Court documents indicate that Foust, who was the Foreman of the sanitation crew, told investigators that at some point prior to 2010, he had the idea that rather than take both the bulk metal and scrap metal to Rensselaer Iron, he could separate the scrap metal from the bulk metal, and take the scrap metal to another scrap yard in Albany, Capitol Scrap, that paid out in cash. In doing so, he could pocket some extra money without the bulk metal even appearing to have been stripped of its parts. Foust took this idea to his supervisor, Mr. Capuano, who approved of the idea and allowed him to use a city truck to make the trips during business hours. According to the felony complaint filed in court, Foust and Clark shared part of the proceeds with Mr. Capuano.  This scheme involved at least $46,000 in theft from the city during the four year period.

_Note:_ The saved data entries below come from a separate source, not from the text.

Relaxed structures: Ia-3 Y2O3(110) on Pm-3m SrTiO3(110)

1 cell of Y2O3(110) on 4 of SrTiO3(110), with [1-1-1] along [1-12]; the film is strained by +4.3% and +4.3% in the plane and −3.0% along its normal. The learned potential PET-MAD placed the film on the substrate, for up to three pairs of terminations. DFT then relaxed up to 6 Å on each side of the interface, with the rest of the substrate held and the rest of the film rigid, and the same atoms of each slab alone.

The interface (144 O, 28 Sr, 28 Ti and 40 Y atoms), relaxed in r2SCAN+rVV10:
240
Lattice="7.804 5.5182 0 -7.804 5.5182 0 0 0 50.4" pbc="T T F"
O -5.85 4.438 6.574
O -1.948 4.438 6.574
O 1.954 4.438 6.574
O 5.856 4.438 6.574
O 0.002 2.602 7.48
O -3.9 8.12 7.48
O 0.002 8.12 7.48
O 3.904 8.12 7.48
Ti -1.95 3.034 7.603
Ti 1.952 3.034 7.603
Ti -1.95 8.552 7.603
Ti 1.952 8.552 7.603
Sr 0.002 0.075 7.656
Sr -3.901 5.593 7.656
Sr 0.002 5.593 7.656
Sr 3.903 5.593 7.656
O -5.852 6.721 8.893
O -1.95 6.721 8.893
O 1.952 6.721 8.893
O 5.854 6.721 8.893
O -1.952 3.964 9.153
O 1.95 3.964 9.153
O -1.952 9.482 9.153
O 1.951 9.482 9.153
Sr -3.901 2.793 10.426
Sr 0.001 2.793 10.426
Sr 3.903 2.793 10.426
O -3.902 5.502 10.388
O 0 5.502 10.388
O 3.902 5.502 10.388
Ti -5.851 5.583 10.38
Ti -1.949 5.583 10.38
Ti 1.953 5.583 10.38
Ti 5.855 5.583 10.38
Sr 0.001 8.312 10.426
O 0 11.02 10.388
O -1.951 1.38 11.773
O 1.951 1.38 11.773
O -5.853 4.139 11.773
O -1.951 4.139 11.773
O 1.951 4.139 11.773
O 5.853 4.139 11.773
O -1.951 6.898 11.773
O 1.951 6.898 11.773
Sr 0 0 13.152
O -3.902 2.759 13.152
Ti -1.951 2.759 13.152
O 0 2.759 13.152
Ti 1.951 2.759 13.152
O 3.902 2.759 13.152
Sr -3.902 5.518 13.152
Sr 0 5.518 13.152
Sr 3.902 5.518 13.152
Ti -1.951 8.277 13.152
O 0 8.277 13.152
Ti 1.951 8.277 13.152
O -1.951 1.38 14.532
O 1.951 1.38 14.532
O -5.853 4.139 14.532
O -1.951 4.139 14.532
O 1.951 4.139 14.532
O 5.853 4.139 14.532
O -1.951 6.898 14.532
O 1.951 6.898 14.532
O 0 0 15.911
Sr -3.902 2.759 15.911
Sr 0 2.759 15.911
Sr 3.902 2.759 15.911
Ti -5.853 5.518 15.911
O -3.902 5.518 15.911
Ti -1.951 5.518 15.911
O 0 5.518 15.911
Ti 1.951 5.518 15.911
O 3.902 5.518 15.911
Ti 5.853 5.518 15.911
Sr 0 8.277 15.911
O -1.951 1.38 17.291
O 1.951 1.38 17.291
O -5.853 4.139 17.291
O -1.951 4.139 17.291
O 1.951 4.139 17.291
O 5.853 4.139 17.291
O -1.951 6.898 17.291
O 1.951 6.898 17.291
Sr 0 0 18.671
O -3.902 2.759 18.671
Ti -1.951 2.759 18.671
O 0 2.759 18.671
Ti 1.951 2.759 18.671
O 3.902 2.759 18.671
Sr -3.902 5.518 18.671
Sr 0 5.518 18.671
Sr 3.902 5.518 18.671
Ti -1.951 8.277 18.671
O 0 8.277 18.671
Ti 1.951 8.277 18.671
O -5.847 4.166 19.962
O -1.935 4.188 19.963
O 1.947 4.184 19.958
O 5.854 4.179 19.965
O 1.952 6.935 20.147
O -1.952 1.431 20.156
O 1.957 1.427 20.155
O -1.943 6.946 20.159
Sr -3.916 2.773 21.312
Sr 0.004 2.768 21.306
Sr 3.886 2.773 21.316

The Joint Task Force on Public Integrity is a cooperative effort between Attorney General Schneiderman's and Comptroller DiNapoli's offices to root out public corruption and maximize the resources of each office. Attorney General Schneiderman thanks the staff at Comptroller DiNapoli’s Office for their invaluable cooperation and assistance in this investigation.

Prosecuting the case is Assistant Attorney General Christopher Baynes of the Attorney General’s Public Integrity Bureau, assisted by Assistant Attorney General Rachel Doft and former Assistant Attorney General Colleen Glavin. The Public Integrity Bureau is led by Bureau Chief Daniel Cort and Deputy Bureau Chief Stacy Aronowitz. The Public Integrity Bureau is part of the Division of Criminal Justice led by Executive Deputy Attorney General for Criminal Justice Kelly Donovan. The investigation was handled by Investigator Dennis Tomasone, with support from Deputy Chief Investigator Antoine Karam and Chief Investigator Dominick Zarrella of the Attorney General's Investigations Bureau.

The joint investigation was conducted with the Comptroller’s Division of Investigations.